[Try it]:
Repeat the lines from the line with "Ni 3.052 5.4 15.106" to the line with "Ni 1.002 6.201 11.668" in the listing below, keeping both end lines and adding nothing.

[Record set]:
Relaxed structures: NiSn2

Films of NiSn2 were cut with (010) or (100) faces. Each has the bulk's composition, and bare surfaces. The in-plane lattice was held at the bulk's, and all atoms relaxed.

NiSn2 (Pnma), relaxed in LDA (CP2K):
{"group": "Pnma", "cell": {"a": 5.003, "b": 3.964, "c": 11.528}, "sites": [["Ni", "4c", 0.1343, 0.25, 0.9707], ["Sn", "4c", 0.1154, 0.75, 0.8237], ["Sn", "4c", 0.1295, 0.25, 0.5908]]}

The (010) surface of NiSn2 (Pnma), 8.0 Å film, relaxed in LDA (CP2K):
24
Lattice="11.5285 0 0 0 5.0039 0 0 0 19.0134" pbc="T T F"
Sn 6.436 0.648 6.336
Sn 10.856 3.15 6.336
Sn 3.676 2.131 6.529
Sn 2.088 4.633 6.529
Ni 11.28 0.666 6.676
Ni 6.013 3.168 6.676
Sn 9.5 0.487 8.388
Sn 7.793 2.989 8.388
Sn 1.103 1.895 8.544
Sn 4.661 4.397 8.544
Ni 5.346 1.837 8.589
Ni 0.419 4.339 8.589
Ni 11.11 0.665 10.424
Ni 6.183 3.167 10.424
Sn 6.868 0.607 10.469
Sn 10.425 3.109 10.469
Sn 3.735 2.015 10.625
Sn 2.029 4.517 10.625
Ni 5.515 1.836 12.337
Ni 0.249 4.338 12.337
Sn 9.44 0.371 12.484
Sn 7.852 2.873 12.484
Sn 0.672 1.854 12.678
Sn 5.092 4.356 12.678

The (100) surface of NiSn2 (Pnma), 10.1 Å film, relaxed in r2SCAN (our DFT code):
24
Lattice="4.0696 0 0 0 11.6958 0 0 0 21.9017" pbc="T T F"
Sn 3.052 7.826 6.506
Sn 1.017 10.852 6.542
Ni 1.017 6.296 6.796
Sn 3.052 4.784 7.644
Ni 3.052 0.304 7.797
Sn 1.017 1.938 7.826
Sn 3.052 9.608 8.894
Sn 1.017 6.791 9.176
Ni 1.017 11.214 9.172
Sn 3.052 0.949 10.234
Ni 3.052 5.391 10.239
Sn 1.017 3.776 10.356
Sn 3.052 7.92 11.545
Ni 1.017 6.305 11.663
Sn 1.017 10.746 11.667
Ni 3.052 0.482 12.73
Sn 3.052 4.905 12.726
Sn 1.017 2.088 13.008
Sn 3.052 9.758 14.076
Ni 1.017 11.391 14.105
Sn 1.017 6.912 14.258
Ni 3.052 5.4 15.106
Sn 3.052 0.844 15.359
Sn 1.017 3.87 15.396

The (100) surface of NiSn2 (Pnma), 10.1 Å film, relaxed in PBEsol (our DFT code):
24
Lattice="4.0093 0 0 0 11.6126 0 0 0 21.9017" pbc="T T F"
Sn 3.007 7.811 6.515
Sn 1.002 10.625 6.588
Ni 1.002 6.236 6.816
Sn 1.002 1.906 7.742
Sn 3.007 4.743 7.665
Ni 3.007 0.253 7.793
Sn 3.007 9.515 9.001
Sn 1.002 6.858 9.189
Ni 1.002 11.165 9.19
Sn 3.007 1.009 10.232
Ni 3.007 5.412 10.233
Sn 1.002 3.766 10.264
Sn 3.007 7.847 11.638
Ni 1.002 6.201 11.668
Sn 1.002 10.603 11.67
Ni 3.007 0.448 12.711
Sn 3.007 4.755 12.712
Sn 1.002 2.098 12.901
Ni 1.002 11.36 14.109
Sn 1.002 6.87 14.236
Sn 3.007 9.707 14.16
Ni 3.007 5.376 15.086
Sn 3.007 0.988 15.314
Sn 1.002 3.801 15.387

The (100) surface of NiSn2 (Pnma), 10.1 Å film, relaxed in r2SCAN+rVV10 (our DFT code):
24
Lattice="4.0369 0 0 0 11.606 0 0 0 21.9017" pbc="T T F"
Sn 3.028 7.786 6.493
Sn 1.009 10.747 6.553
Ni 1.009 6.239 6.801
Sn 3.028 4.737 7.662
Ni 3.028 0.312 7.801
Sn 1.009 1.944 7.817
Sn 3.028 9.532 8.909
Sn 1.009 6.772 9.176
Ni 1.009 11.147 9.175
Sn 3.028 0.967 10.243
Ni 3.028 5.365 10.24
Sn 1.009 3.743 10.357
Sn 3.028 7.863 11.544
Ni 1.009 6.241 11.662
Sn 1.009 10.639 11.658
Ni 3.028 0.459 12.727
Sn 3.028 4.834 12.725
Sn 1.009 2.074 12.993
Sn 3.028 9.662 14.084
Ni 1.009 11.294 14.101
Sn 1.009 6.869 14.24
Ni 3.028 5.367 15.1
Sn 3.028 0.859 15.349
Sn 1.009 3.82 15.409

The (100) surface of NiSn2 (Pnma), 10.1 Å film, relaxed in LDA (CP2K):
24
Lattice="3.963 0 0 0 11.5285 0 0 0 21.9017" pbc="T T F"
Sn 2.972 7.765 6.53
Sn 0.991 10.609 6.596
Ni 0.991 6.211 6.857
Sn 2.972 4.718 7.691
Sn 0.991 1.925 7.784
Ni 2.972 0.272 7.862
Sn 2.972 9.441 8.98
Sn 0.991 6.795 9.198
Ni 0.991 11.094 9.178
Sn 2.972 1.004 10.27
Sn 0.991 3.726 10.295
Ni 2.972 5.374 10.258
Ni 0.991 6.155 11.644
Sn 2.972 7.803 11.607
Sn 0.991 10.525 11.632
Ni 2.972 0.434 12.724
Sn 2.972 4.734 12.703
Sn 0.991 2.088 12.922
Ni 0.991 11.256 14.04
Sn 2.972 9.603 14.117
Sn 0.991 6.81 14.21
Ni 2.972 5.318 15.044
Sn 2.972 0.919 15.305
Sn 0.991 3.764 15.372

Relaxed structures: Mg2LaAs2

Biaxial strain was applied to Mg2LaAs2 in the (0001) plane. Positive strain is tensile. Indices refer to the conventional cell of the ordered crystal (P-3m1). The atoms and the rest of the lattice relaxed, so that the only stress is the imposed one.

Mg2LaAs2 (P-3m1), relaxed in r2SCAN (VASP):
{"group": "P-3m1", "cell": {"a": 4.371, "c": 7.267}, "sites": [["As", "2d", "1/3", "2/3", 0.7393], ["La", "1a", 0, 0, 0], ["Mg", "2d", "1/3", "2/3", 0.3663]]}

Mg2LaAs2 (P-3m1), relaxed in mBEEF (VASP):
{"group": "P-3m1", "cell": {"a": 4.361, "c": 7.23}, "sites": [["As", "2d", "1/3", "2/3", 0.7391], ["La", "1a", 0, 0, 0], ["Mg", "2d", "1/3", "2/3", 0.3655]]}

Mg2LaAs2 (P-3m1), +1.5% biaxial strain in the (0001) plane, relaxed in r2SCAN (VASP):
{"group": "P-3m1", "cell": {"a": 4.436, "c": 7.182}, "sites": [["As", "2d", "1/3", "2/3", 0.7399], ["La", "1a", 0, 0, 0], ["Mg", "2d", "1/3", "2/3", 0.3645]]}

Mg2LaAs2 (P-3m1), +1.5% biaxial strain in the (0001) plane, relaxed in PBEsol (VASP):
{"group": "P-3m1", "cell": {"a": 4.424, "c": 7.071}, "sites": [["As", "2d", "1/3", "2/3", 0.745], ["La", "1a", 0, 0, 0], ["Mg", "2d", "1/3", "2/3", 0.3628]]}

Mg2LaAs2 (P-3m1), +1.5% biaxial strain in the (0001) plane, relaxed in mBEEF (VASP):
{"group": "P-3m1", "cell": {"a": 4.426, "c": 7.146}, "sites": [["As", "2d", "1/3", "2/3", 0.7396], ["La", "1a", 0, 0, 0], ["Mg", "2d", "1/3", "2/3", 0.3636]]}

Mg2LaAs2 (P-3m1), +3% biaxial strain in the (0001) plane, relaxed in r2SCAN (VASP):
{"group": "P-3m1", "cell": {"a": 4.502, "c": 7.098}, "sites": [["As", "2d", "1/3", "2/3", 0.7408], ["La", "1a", 0, 0, 0], ["Mg", "2d", "1/3", "2/3", 0.3628]]}

Mg2LaAs2 (P-3m1), +3% biaxial strain in the (0001) plane, relaxed in PBEsol (VASP):
{"group": "P-3m1", "cell": {"a": 4.489, "c": 6.977}, "sites": [["As", "2d", "1/3", "2/3", 0.7461], ["La", "1a", 0, 0, 0], ["Mg", "2d", "1/3", "2/3", 0.3605]]}

Mg2LaAs2 (P-3m1), +3% biaxial strain in the (0001) plane, relaxed in mBEEF (VASP):
{"group": "P-3m1", "cell": {"a": 4.492, "c": 7.064}, "sites": [["As", "2d", "1/3", "2/3", 0.7404], ["La", "1a", 0, 0, 0], ["Mg", "2d", "1/3", "2/3", 0.3618]]}

Mg2LaAs2 (P-3m1), +4.5% biaxial strain in the (0001) plane, relaxed in r2SCAN (VASP):
{"group": "P-3m1", "cell": {"a": 4.567, "c": 7.013}, "sites": [["As", "2d", "1/3", "2/3", 0.7419], ["La", "1a", 0, 0, 0], ["Mg", "2d", "1/3", "2/3", 0.361]]}

Mg2LaAs2 (P-3m1), +4.5% biaxial strain in the (0001) plane, relaxed in PBEsol (VASP):
{"group": "P-3m1", "cell": {"a": 4.555, "c": 6.886}, "sites": [["As", "2d", "1/3", "2/3", 0.7474], ["La", "1a", 0, 0, 0], ["Mg", "2d", "1/3", "2/3", 0.3583]]}

Mg2LaAs2 (P-3m1), +4.5% biaxial strain in the (0001) plane, relaxed in mBEEF (VASP):
{"group": "P-3m1", "cell": {"a": 4.557, "c": 6.983}, "sites": [["As", "2d", "1/3", "2/3", 0.7414], ["La", "1a", 0, 0, 0], ["Mg", "2d", "1/3", "2/3", 0.36]]}

Mg2LaAs2 (P-3m1), +4.5% biaxial strain in the (0001) plane, other dimensions held, relaxed in r2SCAN (VASP):
{"group": "P-3m1", "cell": {"a": 4.567, "c": 7.266}, "sites": [["As", "2d", "1/3", "2/3", 0.7394], ["La", "1a", 0, 0, 0], ["Mg", "2d", "1/3", "2/3", 0.3635]]}

Mg2LaAs2 (P-3m1), +4.5% biaxial strain in the (0001) plane, other dimensions held, relaxed in PBEsol (VASP):
{"group": "P-3m1", "cell": {"a": 4.555, "c": 7.166}, "sites": [["As", "2d", "1/3", "2/3", 0.7447], ["La", "1a", 0, 0, 0], ["Mg", "2d", "1/3", "2/3", 0.3614]]}

Mg2LaAs2 (P-3m1), +4.5% biaxial strain in the (0001) plane, other dimensions held, relaxed in mBEEF (VASP):
{"group": "P-3m1", "cell": {"a": 4.557, "c": 7.23}, "sites": [["As", "2d", "1/3", "2/3", 0.7386], ["La", "1a", 0, 0, 0], ["Mg", "2d", "1/3", "2/3", 0.3626]]}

[Solution to the problem]:
Ni 3.052 5.4 15.106
Sn 3.052 0.844 15.359
Sn 1.017 3.87 15.396

The (100) surface of NiSn2 (Pnma), 10.1 Å film, relaxed in PBEsol (our DFT code):
24
Lattice="4.0093 0 0 0 11.6126 0 0 0 21.9017" pbc="T T F"
Sn 3.007 7.811 6.515
Sn 1.002 10.625 6.588
Ni 1.002 6.236 6.816
Sn 1.002 1.906 7.742
Sn 3.007 4.743 7.665
Ni 3.007 0.253 7.793
Sn 3.007 9.515 9.001
Sn 1.002 6.858 9.189
Ni 1.002 11.165 9.19
Sn 3.007 1.009 10.232
Ni 3.007 5.412 10.233
Sn 1.002 3.766 10.264
Sn 3.007 7.847 11.638
Ni 1.002 6.201 11.668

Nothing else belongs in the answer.